EXERCISE DESCRIPTION —
In one to three sentences, explain why, according to the text about the Longplayer laser relay below, a listener at Slice and someone in the lighthouse hear Longplayer at the same moment, or as good as.

TEXT SHOWN —

Those pulses (I think I get it) will be transmitted via a laser beam (still so cool) to another, light sensitive circuit on the south bank of the Thames, which will translate it back into sound and put it through an amplifier. That amplifier is housed in Richard Wilson’s sculpture Slice of Reality, commissioned in the same year, which is literally a full vertical slice cut out of the centre of the sand dredger Arco Trent. I’m sitting on the top floor of this surreal structure – still very much a grubby boat where you have to step over and around all sorts of mysterious crap to get anywhere, though it is being painted and cleaned up in anticipation of visitors – to talk to Finer about it.
The laser beam, in case you’re wondering, is green – apparently the warm yellow he was envisioning is much more expensive. Who knew?
The distance from north shore to Slice is less than a kilometer, but of course, the speed of light being what it is, the relay is basically instantaneous, so you and someone in the lighthouse hear Longplayer at the same moment. Well, “as good as,” says Finer. “Obviously, nothing is ever instant. You know, as I’m speaking to you, I’m already in your past, and vice versa. But, you know, for the sake of perception…”

RECORDED DATA —
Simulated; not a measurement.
{"formula": "InCrTeO6", "space_group": "P-31c", "property": "effective masses", "method": {"name": "r²SCAN+U without spin–orbit coupling or phonons, as the bare bands' conductivity masses, averaged over each edge's carriers at 300 K", "program": "The DFT code and BoltzTraP2 26.3.1"}, "notes": ["A carrier's mass is the harmonic mean over directions.", "The distance to the next band is the least at one k-point, among the states within 0.1 eV of the edge.", "The masses are averaged over magnetic domains.", "The moments are held in their order, which a real crystal may have lost at 300 K. Another order, even of nearly the same energy, can halve or double a heavy mass.", "These masses can depend strongly on the U, and with the same U two codes differed by a quarter in one of our tests. Real carriers in such a crystal may hop as small polarons, which are left out.", "The remaining notes are on the crystal's structure and ground state.", "In our tests on oxides, the gap in r²SCAN with a U missed measured ones by 0.5 eV on average, and was about as often too wide as too narrow.", "r²SCAN+U can choose the wrong magnetic order, or give one to a crystal that really has none."], "caution": "Some of these results are doubtful; see the notes after them.", "structure": {"cell": {"a": 5.097, "c": 9.161}, "sites": [["In", "2b", 0, 0, 0], ["Cr", "2c", "1/3", "2/3", 0.25], ["Te", "2d", "2/3", "1/3", 0.25], ["O", "12i", 0.0077, 0.3594, 0.6351]], "relaxed_in": "r²SCAN+U (U = 1 eV on Cr)", "starting_structure": "a calculated one from the Open Quantum Materials Database"}, "values": {"electron_mass_mₑ": 0.37, "electron_density_of_states_mass_mₑ": 0.36, "effective_density_of_conduction_states_at_300_K_per_cm3": 5.5e+18, "distance_to_the_next_conduction_band_of_its_spin_eV": 1.42, "hole_mass_mₑ": 3.7, "hole_masses_by_direction_mₑ": {"in the ab plane": 3.5, "along c": 4.0}, "hole_density_of_states_mass_mₑ": 5.0, "effective_density_of_valence_states_at_300_K_per_cm3": 2.8e+20, "distance_to_the_next_valence_band_of_its_spin_eV": 0.01}, "ground_state": {"method": "r²SCAN+U", "program": "dft", "energy_above_hull_meV_per_atom": 13, "magnetic_order": "antiferromagnetic"}, "notes_on_the_results": {"notes": ["The gap of these bands, 1.77 eV, is well under HSE06's, 2.96, but HSE06 can overstate the gaps of such compounds, so either may be the nearer.", "The magnetic cell is twice as large as the crystal's primitive cell. That folds the bands, so the next band can be the same one, brought from another wavevector."], "on_the_method": {"known_error": "We have no test on magnets or on bands as narrow as its holes', whose masses depend strongly on the functional and the U, and whose real carriers often hop as small polarons."}}, "run_times": {"this_property": ["r²SCAN+U single point with band energies, 6 runs (36 atoms, 128 k-points, spin-polarised): from 48 s (bands at 46 k-points) to 2.3 min (bands at 320 k-points) on 16 vCPUs (AMD EPYC), summing to 9.6 min.", "BoltzTraP2, band interpolation and Boltzmann transport (36 atoms, 14 bands, 421 irreducible k-points): 18 s on 4 vCPUs (Intel Xeon).", "Together these used 2.6 vCPU-hours."]}}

RESPONSE TO THIS EXERCISE —
The sound is relayed by laser beam across less than a kilometer from the north shore to Slice. Because of the speed of light, the relay is basically instantaneous, although Finer notes that nothing is ever truly instant.